Return every line from the one with "of Pt -0.11 e" through the one with "chroma C* 3", inclusive, exactly as it appears below.

===============

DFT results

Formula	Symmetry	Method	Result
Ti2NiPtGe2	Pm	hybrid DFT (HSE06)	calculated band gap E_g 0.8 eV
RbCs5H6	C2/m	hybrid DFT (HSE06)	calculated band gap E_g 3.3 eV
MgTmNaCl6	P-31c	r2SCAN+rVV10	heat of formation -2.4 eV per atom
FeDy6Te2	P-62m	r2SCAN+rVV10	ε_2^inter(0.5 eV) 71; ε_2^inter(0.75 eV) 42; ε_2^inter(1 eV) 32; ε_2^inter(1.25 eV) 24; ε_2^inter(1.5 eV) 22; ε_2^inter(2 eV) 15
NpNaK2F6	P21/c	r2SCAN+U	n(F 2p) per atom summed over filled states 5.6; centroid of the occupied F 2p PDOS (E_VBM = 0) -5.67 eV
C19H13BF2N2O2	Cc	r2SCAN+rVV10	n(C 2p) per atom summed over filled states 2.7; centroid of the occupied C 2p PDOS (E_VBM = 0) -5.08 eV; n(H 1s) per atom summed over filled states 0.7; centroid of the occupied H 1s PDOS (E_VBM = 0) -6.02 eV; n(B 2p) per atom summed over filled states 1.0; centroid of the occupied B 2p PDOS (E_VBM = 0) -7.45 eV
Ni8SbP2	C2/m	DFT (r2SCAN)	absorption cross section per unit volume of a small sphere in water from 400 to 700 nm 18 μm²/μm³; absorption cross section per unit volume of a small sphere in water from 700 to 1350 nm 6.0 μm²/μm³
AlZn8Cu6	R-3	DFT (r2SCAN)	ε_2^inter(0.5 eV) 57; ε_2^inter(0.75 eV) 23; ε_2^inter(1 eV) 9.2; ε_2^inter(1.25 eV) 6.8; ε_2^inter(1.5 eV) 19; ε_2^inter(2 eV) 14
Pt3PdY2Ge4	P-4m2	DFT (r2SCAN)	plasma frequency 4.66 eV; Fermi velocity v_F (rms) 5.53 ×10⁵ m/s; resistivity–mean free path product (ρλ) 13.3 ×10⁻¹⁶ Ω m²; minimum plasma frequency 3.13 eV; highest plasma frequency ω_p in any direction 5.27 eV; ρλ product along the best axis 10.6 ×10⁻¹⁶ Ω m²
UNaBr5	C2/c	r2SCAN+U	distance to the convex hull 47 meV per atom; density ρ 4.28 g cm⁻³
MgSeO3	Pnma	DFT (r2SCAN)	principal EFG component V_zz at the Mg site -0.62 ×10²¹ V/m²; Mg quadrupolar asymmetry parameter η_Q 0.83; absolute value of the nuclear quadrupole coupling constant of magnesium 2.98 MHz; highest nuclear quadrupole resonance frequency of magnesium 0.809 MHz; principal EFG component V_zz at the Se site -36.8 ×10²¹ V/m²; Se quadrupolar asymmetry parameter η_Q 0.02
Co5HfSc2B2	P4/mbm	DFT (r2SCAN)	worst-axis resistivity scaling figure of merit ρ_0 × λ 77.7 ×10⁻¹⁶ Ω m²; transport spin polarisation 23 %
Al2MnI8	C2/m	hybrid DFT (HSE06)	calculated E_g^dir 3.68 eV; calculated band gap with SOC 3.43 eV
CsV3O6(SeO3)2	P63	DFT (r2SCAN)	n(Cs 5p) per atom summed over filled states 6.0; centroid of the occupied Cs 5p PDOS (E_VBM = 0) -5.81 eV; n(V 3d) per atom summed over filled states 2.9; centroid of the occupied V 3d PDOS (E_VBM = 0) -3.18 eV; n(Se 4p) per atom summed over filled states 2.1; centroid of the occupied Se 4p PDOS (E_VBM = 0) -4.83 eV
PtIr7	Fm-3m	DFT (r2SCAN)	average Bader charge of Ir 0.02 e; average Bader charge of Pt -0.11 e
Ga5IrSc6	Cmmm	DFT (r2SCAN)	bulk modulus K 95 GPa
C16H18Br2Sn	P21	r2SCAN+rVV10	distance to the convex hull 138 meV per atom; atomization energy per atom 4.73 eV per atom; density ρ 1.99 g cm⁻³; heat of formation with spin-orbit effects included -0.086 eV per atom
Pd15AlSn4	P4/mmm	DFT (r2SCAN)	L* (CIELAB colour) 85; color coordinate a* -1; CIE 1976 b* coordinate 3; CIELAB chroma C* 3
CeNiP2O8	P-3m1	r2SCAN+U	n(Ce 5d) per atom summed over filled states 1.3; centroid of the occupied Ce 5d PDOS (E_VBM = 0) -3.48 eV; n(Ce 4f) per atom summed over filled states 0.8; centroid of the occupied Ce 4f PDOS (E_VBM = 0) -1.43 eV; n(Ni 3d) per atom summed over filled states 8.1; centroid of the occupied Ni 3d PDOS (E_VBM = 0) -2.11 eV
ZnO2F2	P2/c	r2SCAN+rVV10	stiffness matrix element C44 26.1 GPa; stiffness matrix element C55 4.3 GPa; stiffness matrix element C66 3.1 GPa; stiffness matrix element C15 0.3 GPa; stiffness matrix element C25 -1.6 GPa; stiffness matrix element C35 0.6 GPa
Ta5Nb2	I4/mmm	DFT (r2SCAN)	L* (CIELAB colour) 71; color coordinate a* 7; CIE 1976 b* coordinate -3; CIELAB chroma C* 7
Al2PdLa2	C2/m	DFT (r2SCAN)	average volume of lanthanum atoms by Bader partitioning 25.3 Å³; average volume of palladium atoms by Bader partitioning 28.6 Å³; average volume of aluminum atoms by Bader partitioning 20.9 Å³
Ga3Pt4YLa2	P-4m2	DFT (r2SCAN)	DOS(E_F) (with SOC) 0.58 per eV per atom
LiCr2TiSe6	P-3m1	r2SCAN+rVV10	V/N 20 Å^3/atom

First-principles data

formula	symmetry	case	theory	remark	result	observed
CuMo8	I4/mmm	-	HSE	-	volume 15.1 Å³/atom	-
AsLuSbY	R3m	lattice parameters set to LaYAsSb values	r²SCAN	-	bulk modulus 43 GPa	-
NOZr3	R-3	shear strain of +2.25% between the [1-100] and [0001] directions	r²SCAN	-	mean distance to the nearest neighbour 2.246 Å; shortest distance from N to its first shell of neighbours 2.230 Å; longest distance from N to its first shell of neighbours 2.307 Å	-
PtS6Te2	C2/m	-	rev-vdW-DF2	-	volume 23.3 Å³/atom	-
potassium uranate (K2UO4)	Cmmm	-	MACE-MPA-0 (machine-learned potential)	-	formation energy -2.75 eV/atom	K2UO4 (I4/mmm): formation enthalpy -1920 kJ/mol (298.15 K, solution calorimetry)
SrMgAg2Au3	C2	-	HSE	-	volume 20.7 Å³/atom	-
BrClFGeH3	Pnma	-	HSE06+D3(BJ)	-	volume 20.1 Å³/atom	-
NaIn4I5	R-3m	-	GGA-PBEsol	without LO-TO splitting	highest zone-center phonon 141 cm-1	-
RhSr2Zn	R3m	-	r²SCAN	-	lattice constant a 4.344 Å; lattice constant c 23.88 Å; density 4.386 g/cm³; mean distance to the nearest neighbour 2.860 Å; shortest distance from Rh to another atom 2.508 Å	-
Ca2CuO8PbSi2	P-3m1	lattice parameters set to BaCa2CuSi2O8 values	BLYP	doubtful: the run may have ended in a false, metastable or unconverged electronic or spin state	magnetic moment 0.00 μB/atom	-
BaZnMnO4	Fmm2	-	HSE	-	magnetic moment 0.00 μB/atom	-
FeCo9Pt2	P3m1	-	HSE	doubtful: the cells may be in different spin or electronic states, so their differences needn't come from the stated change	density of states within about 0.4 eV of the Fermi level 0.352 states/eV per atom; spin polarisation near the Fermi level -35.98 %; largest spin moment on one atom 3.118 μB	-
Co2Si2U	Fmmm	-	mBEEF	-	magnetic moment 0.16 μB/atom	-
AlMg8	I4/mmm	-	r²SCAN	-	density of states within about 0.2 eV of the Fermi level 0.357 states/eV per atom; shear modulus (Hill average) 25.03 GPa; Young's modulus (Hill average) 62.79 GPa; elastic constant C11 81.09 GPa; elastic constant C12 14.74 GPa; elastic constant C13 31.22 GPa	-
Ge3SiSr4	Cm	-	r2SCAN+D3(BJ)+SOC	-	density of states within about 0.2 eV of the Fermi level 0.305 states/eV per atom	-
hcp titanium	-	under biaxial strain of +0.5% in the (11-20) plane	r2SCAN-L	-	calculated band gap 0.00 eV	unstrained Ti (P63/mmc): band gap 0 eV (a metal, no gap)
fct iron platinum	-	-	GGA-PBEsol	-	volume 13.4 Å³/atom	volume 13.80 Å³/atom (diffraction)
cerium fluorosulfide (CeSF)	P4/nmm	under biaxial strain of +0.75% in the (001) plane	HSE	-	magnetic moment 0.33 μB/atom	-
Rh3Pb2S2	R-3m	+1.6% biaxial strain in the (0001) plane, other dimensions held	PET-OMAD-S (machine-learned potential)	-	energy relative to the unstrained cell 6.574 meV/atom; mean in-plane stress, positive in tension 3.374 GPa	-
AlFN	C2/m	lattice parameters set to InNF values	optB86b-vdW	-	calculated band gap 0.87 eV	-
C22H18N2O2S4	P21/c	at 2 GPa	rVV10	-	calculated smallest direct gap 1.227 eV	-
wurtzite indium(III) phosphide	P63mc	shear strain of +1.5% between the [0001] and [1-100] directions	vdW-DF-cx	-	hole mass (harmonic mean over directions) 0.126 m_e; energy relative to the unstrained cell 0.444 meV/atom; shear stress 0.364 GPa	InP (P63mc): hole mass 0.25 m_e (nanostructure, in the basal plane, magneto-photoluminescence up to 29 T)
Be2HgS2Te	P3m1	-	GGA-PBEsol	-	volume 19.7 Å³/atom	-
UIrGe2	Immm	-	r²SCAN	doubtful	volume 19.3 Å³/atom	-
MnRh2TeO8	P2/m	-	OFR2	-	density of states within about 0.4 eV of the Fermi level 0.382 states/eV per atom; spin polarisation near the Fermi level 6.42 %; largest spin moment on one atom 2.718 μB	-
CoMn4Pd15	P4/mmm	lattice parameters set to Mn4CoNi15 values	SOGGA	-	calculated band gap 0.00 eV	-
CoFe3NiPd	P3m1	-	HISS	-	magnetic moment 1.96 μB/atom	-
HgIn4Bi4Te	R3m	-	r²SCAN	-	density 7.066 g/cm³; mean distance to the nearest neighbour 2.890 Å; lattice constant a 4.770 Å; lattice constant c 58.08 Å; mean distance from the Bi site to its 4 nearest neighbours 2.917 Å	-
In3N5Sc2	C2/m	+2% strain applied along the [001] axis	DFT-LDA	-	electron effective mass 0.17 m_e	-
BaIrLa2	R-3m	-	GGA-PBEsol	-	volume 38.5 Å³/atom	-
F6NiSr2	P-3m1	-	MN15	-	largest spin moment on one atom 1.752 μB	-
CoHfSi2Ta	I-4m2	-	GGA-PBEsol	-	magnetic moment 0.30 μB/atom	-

===============

§ **The answer**
PtIr7	Fm-3m	DFT (r2SCAN)	average Bader charge of Ir 0.02 e; average Bader charge of Pt -0.11 e
Ga5IrSc6	Cmmm	DFT (r2SCAN)	bulk modulus K 95 GPa
C16H18Br2Sn	P21	r2SCAN+rVV10	distance to the convex hull 138 meV per atom; atomization energy per atom 4.73 eV per atom; density ρ 1.99 g cm⁻³; heat of formation with spin-orbit effects included -0.086 eV per atom
Pd15AlSn4	P4/mmm	DFT (r2SCAN)	L* (CIELAB colour) 85; color coordinate a* -1; CIE 1976 b* coordinate 3; CIELAB chroma C* 3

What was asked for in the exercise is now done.